Tami Forbes, the associate professor of recreation who received the Bluffton University Research Center grant, presented the results during a campus colloquium, "The One That Got Away."
The catch-and-release project aimed to identify what species are in the pond and to determine how best to achieve a balance for recreational fishing, which has been proposed on a limited basis by a nature preserve task force. The pond hasn’t been fished in more than 30 years.
Forbes, also chair of Bluffton’s health, fitness and sport science department, arranged two fishing derbies where friends, alumni, employees, children and families competed in games catching the most, and the biggest, fish. "It was neat to share the experience," she said. "They were also learning about what they were catching."

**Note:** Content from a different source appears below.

Relaxed crystal structures

CaSnN2 (P-4m2), no spin, relaxed in r2SCAN:
{"group": "P-4m2", "cell": {"a": 3.467, "c": 5.476}, "sites": [["Sn", "1a", 0, 0, 0], ["Ca", "1c", 0.5, 0.5, 0.5], ["N", "2g", 0, 0.5, 0.2172]]}

CaPbN2 (P-4m2), no spin, relaxed in r2SCAN:
{"group": "P-4m2", "cell": {"a": 3.619, "c": 5.511}, "sites": [["Pb", "1a", 0, 0, 0], ["Ca", "1c", 0.5, 0.5, 0.5], ["N", "2g", 0, 0.5, 0.2329]]}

In most cases, the catch was either a bluegill or a largemouth bass; smallmouth bass was a third species identified. Bluegills accounted for nearly 71 percent of the total, with 56 percent of them measuring at least eight inches and the longest, 9.5 inches. Almost 28 percent of the fish were largemouth bass, 47 percent of which were 14 inches or longer, including a 24-inch catch.

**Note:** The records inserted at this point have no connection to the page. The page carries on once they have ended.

N -0.285 7.965 17.482
N -0.026 -0.033 17.604
N -4.24 4.335 17.581
N -2.107 2.148 17.683
Ta -0.271 1.839 18.714
Ta 2.554 2.362 18.701
Ta 5.393 3.086 18.701
Ta -2.372 4.008 18.708
Ta 0.348 4.541 18.703
Ta -4.467 6.22 18.667
Ta -1.759 6.803 18.705
Ta 3.377 5.321 18.883
Ta 1.25 7.531 18.911

A periodic cell (AgCu90N27Ta36), relaxed in r2SCAN with the first 31 atoms held:
154
Lattice="8.849 2.1896 0 -6.3207 6.5687 0 -0.1344 -0.0832 24.7872" pbc="T T T"
N 7.215 2.768 20.003
N 2.068 4.055 20.027
N 5.17 4.877 20.002
N -0.067 6.263 20.035
N 3.069 7.155 19.972
N 1.239 1.227 20.11
N 4.241 1.917 20.127
N -2.952 5.534 20.111
N -0.879 3.367 20.163
Ta 1.726 5.855 21.244
Ta 2.958 0.715 21.276
Ta 5.993 1.456 21.348
Ta 3.802 3.659 21.331
Ta 0.859 2.966 21.392
Ta -4.254 4.325 21.374
Ta -1.238 5.134 21.383
Ta -6.3 6.526 21.372
Ta -2.135 2.138 21.494
Cu 2.815 2.217 23.488
Cu 1.881 4.418 23.471
Cu -4.516 6.466 23.514
Cu 0.386 6.465 23.469
Cu 2.893 6.743 23.49
Cu -1.986 6.762 23.5
Cu 0.352 1.827 23.629
Cu 7.64 2.165 23.6
Cu 5.226 2.514 23.591
Cu -0.539 4.129 23.614
Cu -2.955 4.54 23.603
Cu 4.375 4.782 23.573
Cu -2.065 2.259 23.967
Cu 3.162 3.79 0.803
Cu -0.683 5.918 0.811
Cu -5.778 5.997 0.815
Cu 1.847 5.96 0.793
Cu 1.872 1.551 0.886
Cu 4.342 1.589 0.875
Cu 0.67 3.7 0.901
Cu -3.183 5.997 0.884
Cu 4.399 6.065 0.873
Cu 0.483 8.117 0.889
Cu -0.678 1.534 1.035
Cu -1.901 3.813 1.032
Cu 5.599 3.794 1.014
Cu 0.585 5.231 2.897
Cu 3.109 5.236 2.885
Cu -4.481 5.257 2.942
Cu -0.705 7.404 2.949
Cu 1.841 7.421 2.893
Cu 0.608 0.843 2.994
Cu 3.111 0.85 2.986
Cu -0.655 3.043 3.007
Cu 1.875 3.032 2.956
Cu 4.352 3.027 2.977
Cu 6.888 3.02 3.004
Cu -1.944 5.261 2.989
Cu 5.626 5.252 2.994
Cu -1.95 2.309 5.021
Cu 0.596 2.307 5.046
Cu 5.62 2.296 5.032
Cu 8.17 2.292 5.017
Cu -3.215 4.517 5.021
Cu -0.669 4.514 5.019
Cu 1.846 4.503 4.978
Cu 4.353 4.5 4.999
Cu 0.576 6.687 4.976
Cu 3.1 6.691 4.973
Cu 3.103 2.293 5.06
Cu -4.476 6.685 5.071
Cu -1.953 6.691 5.065
Cu -1.936 3.79 7.04
Cu 5.602 3.773 7.043
Cu 1.82 5.968 7.035
Cu 4.359 5.978 7.026
Cu -0.681 1.554 7.051
Cu 4.367 1.564 7.146
Cu 3.084 3.746 7.067
Cu 0.605 3.785 7.074
Cu -5.748 5.93 7.117
Cu -3.219 5.959 7.148
Cu -0.677 5.972 7.1
Cu 0.57 8.122 7.058
Cu 1.834 1.567 7.164
Cu -0.656 3.019 9.023
Cu 6.841 3.004 9.02
Cu 5.654 5.287 9.026
Cu 0.534 0.759 9.192
Cu 4.326 3.028 9.159
Cu -4.429 5.244 9.245
Cu 0.535 5.232 9.193
Ag 3.077 5.241 9.236
Cu -1.887 5.263 9.168
Cu 1.779 7.432 9.199
Cu 3.1 0.85 9.262
Cu 1.756 2.981 9.267
Cu -0.684 7.449 9.256
Cu -1.959 2.291 10.856
Cu -0.432 4.213 11.25
Cu 0.443 1.955 11.301
Cu 7.744 2.215 11.268
Cu 5.365 2.582 11.303
Cu -2.841 4.57 11.272
Cu 2.946 2.314 11.361
Cu 4.512 4.873 11.38
Cu 0.499 6.531 11.397
Cu -4.396 6.564 11.357
Cu -1.878 6.814 11.366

Among Forbes’ goals for the pond are several days of "slot" fishing to manage the population and size of the bluegills and bass. Her goals also include developing a fish education program for area youth; managing and maintaining the shoreline; creating an area for picnics and bird watching near the pond; and consulting with the Ohio Department of Natural Resources for "maximum effectiveness of the pond area and our land resources," she noted.
Project participants "learned a lifetime leisure activity," said Forbes, a longtime angler. For example, Bluffton junior Lando Goins of Detroit, Mich., engaged in his first fishing experience. Forbes demonstrated how to bait the hook, cast the line and record the fish he reeled in. "He was so excited to have caught his first fish, and that was worth my whole summer," she said.
"Fishing is a great activity for families and friends, and makes for a great date night," she added. "Everyone who fishes has a great story."
Photo: Nathan Kreider '04 and his son, Zach, landed a 21-inch largemouth bass.